Offerings from a ‘New Wave’ masterSitting through a single film for 12 hours, as well as making such a film, certainly is not typical.
For the French director Jacques Rivette, however, the length stemmed from his view that it served the medium in the proper way. This was his 1971 film “Out 1,” which he later reluctantly edited to four hours.
Born in 1928 and starting out as a critic, Rivette has been among the last guardians of Nouvelle Vague, or the French New Wave, ever since his 1960 debut.
Starting today, Seoul Art Cinema presents 13 films spanning the director’s decades-long career over 10 days.

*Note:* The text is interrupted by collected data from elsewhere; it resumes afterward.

First-principles data

With DFT (r2SCAN), we obtain for Sr2Sn (space group Pnma) (temperature: 600) a phonon thermal conductivity κ_ph in the direction where it is highest, from the Boltzmann equation with r2SCAN at 600 K of 0.60 W/mK, a lattice contribution to the thermal conductivity at 600 K (directional average, single isotope per element, r2SCAN + BTE) of 0.59 W/mK, a relative weight of four-phonon processes in the scattering of heat-conducting phonons at 600 K (r2SCAN Boltzmann transport) of 16.0 %, a κ-weighted median phonon MFP (r2SCAN, BTE, 600 K) of 5.5 nm, a κ_ph,a (600 K, r2SCAN BTE) of 0.58 W/mK and a κ_ph(600 K) parallel to b from the Peierls–Boltzmann equation at the r²SCAN level of 0.59 W/mK.
With DFT (r2SCAN), we obtain for SiO2 (space group R32) (temperature: 600) a phonon thermal conductivity κ_ph in the direction where it is highest, from the Boltzmann equation with r2SCAN at 600 K of 3.89 W/mK, a lattice contribution to the thermal conductivity at 600 K (directional average, single isotope per element, r2SCAN + BTE) of 2.44 W/mK, a relative weight of four-phonon processes in the scattering of heat-conducting phonons at 600 K (r2SCAN Boltzmann transport) of 43.0 %, a κ-weighted median phonon MFP (r2SCAN, BTE, 600 K) of 1.6 nm, a κ_ph,a (600 K, r2SCAN BTE) of 1.71 W/mK and a κ_ph(600 K) parallel to b from the Peierls–Boltzmann equation at the r²SCAN level of 1.71 W/mK.
With DFT (r2SCAN), we obtain for AcTaO4 (space group No. 36) a phonon thermal conductivity κ_ph in the direction where it is highest, from the Boltzmann equation with r2SCAN at 600 K of 3.00 W/mK.
With DFT (r2SCAN), we obtain for Ba6SrCa2Al6O18 (space group No. 166) (temperature: 600) a phonon thermal conductivity κ_ph in the direction where it is highest, from the Boltzmann equation with r2SCAN at 600 K of 1.19 W/mK, a lattice contribution to the thermal conductivity at 600 K (directional average, single isotope per element, r2SCAN + BTE) of 1.16 W/mK, a relative weight of four-phonon processes in the scattering of heat-conducting phonons at 600 K (r2SCAN Boltzmann transport) of 20.0 %, a κ-weighted median phonon MFP (r2SCAN, BTE, 600 K) of 9.9 nm, a κ_ph,a (600 K, r2SCAN BTE) of 1.19 W/mK and a κ_ph(600 K) parallel to b from the Peierls–Boltzmann equation at the r²SCAN level of 1.19 W/mK.
Calculations on LaAlO3 (space group Imma) (temperature: 600) with DFT (r2SCAN) yield a phonon thermal conductivity κ_ph in the direction where it is highest, from the Boltzmann equation with r2SCAN at 600 K of 6.02 W/mK, a lattice contribution to the thermal conductivity at 600 K (directional average, single isotope per element, r2SCAN + BTE) of 5.76 W/mK, a relative weight of four-phonon processes in the scattering of heat-conducting phonons at 600 K (r2SCAN Boltzmann transport) of 16.1 %, a κ-weighted median phonon MFP (r2SCAN, BTE, 600 K) of 1.8 nm, a κ_ph,a (600 K, r2SCAN BTE) of 6.02 W/mK and a κ_ph(600 K) parallel to b from the Peierls–Boltzmann equation at the r²SCAN level of 5.37 W/mK.
Calculations on huttonite (thorium silicate) (temperature: 600) with DFT (r2SCAN) yield a phonon thermal conductivity κ_ph in the direction where it is highest, from the Boltzmann equation with r2SCAN at 600 K of 2.58 W/mK, a lattice contribution to the thermal conductivity at 600 K (directional average, single isotope per element, r2SCAN + BTE) of 2.20 W/mK, a relative weight of four-phonon processes in the scattering of heat-conducting phonons at 600 K (r2SCAN Boltzmann transport) of 10.0 %, a κ-weighted median phonon MFP (r2SCAN, BTE, 600 K) of 9.8 nm, a κ_ph,a (600 K, r2SCAN BTE) of 1.96 W/mK and a κ_ph(600 K) parallel to b from the Peierls–Boltzmann equation at the r²SCAN level of 2.06 W/mK.
Calculations on Sr2AlNbO6 (strontium aluminum niobate) (space group No. 225) (temperature: 600) with DFT (r2SCAN) yield a phonon thermal conductivity κ_ph in the direction where it is highest, from the Boltzmann equation with r2SCAN at 600 K of 4.51 W/mK, a lattice contribution to the thermal conductivity at 600 K (directional average, single isotope per element, r2SCAN + BTE) of 4.52 W/mK, a relative weight of four-phonon processes in the scattering of heat-conducting phonons at 600 K (r2SCAN Boltzmann transport) of 26.0 %, a κ-weighted median phonon MFP (r2SCAN, BTE, 600 K) of 2.1 nm, a κ_ph,a (600 K, r2SCAN BTE) of 4.51 W/mK and a κ_ph(600 K) parallel to b from the Peierls–Boltzmann equation at the r²SCAN level of 4.51 W/mK.
With r2SCAN+rVV10, we obtain for AlSb (aluminum antimonide) (space group No. 216) (temperature: 600) a phonon thermal conductivity κ_ph in the direction where it is highest, from the Boltzmann equation with r2SCAN at 600 K of 22.90 W/mK, a lattice contribution to the thermal conductivity at 600 K (directional average, single isotope per element, r2SCAN + BTE) of 23.24 W/mK, a relative weight of four-phonon processes in the scattering of heat-conducting phonons at 600 K (r2SCAN Boltzmann transport) of 32.8 %, a κ-weighted median phonon MFP (r2SCAN, BTE, 600 K) of 138.6 nm, a κ_ph,a (600 K, r2SCAN BTE) of 22.90 W/mK and a κ_ph(600 K) parallel to b from the Peierls–Boltzmann equation at the r²SCAN level of 22.90 W/mK.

But don’t worry, the movies being screened do not have that monstrous length, remaining viewer-friendly for a Rivette film. Being shown with English subtitles are “La Belle Noiseuse” (The Beautiful Troublemaker, 1991), “Haut Bas Fragile” (Up, Down, Fragile, 1996) and “Secret Defense” (1998).
Rivette received rather belated acclaim as a director, yet his auteurist attitude of bringing stage drama, literature and cinema together on the silver screen never flagged.
Making the most of such a diversity of genres, Rivette’s films also feature an interplay of reality and fantasy.
Arguably the most critically acclaimed and most commercially successful Rivette film is “The Beautiful Troublemaker,” released in Korea as “The Nude Model,” which earned the Grand Prize at the Cannes International Film Festival.
The camera tenaciously follows a frustrated painter obsessed with producing a masterpiece, who cautiously resumes taking up his brush after meeting an attractive young woman.
Another English-subtitled film, “Up, Down, Fragile,” with the Korean title “Hide-and-Seek in Paris,” is an interesting musical, telling the story of three women, their loves, secrets and lives.
Another Rivette must-see is “Celine et Jule Vont en Bateau” (Celine and Julie Go Boating, 1974) in which Rivette creates a cute little fantasy, mingled with reality, as the two lead characters start out as strangers yet end up slowly finding a connection.
Unlimited in the pursuit of genres, Rivette also directed a thriller, “Secret Defense,” in which a modern-day transformation of the Electra complex is given a sophisticated touch.
Rivette’s recent works like “Va Savoire” (Who Knows?) are also included in Seoul Art Cinema’s first 2005 treat for cinephiles.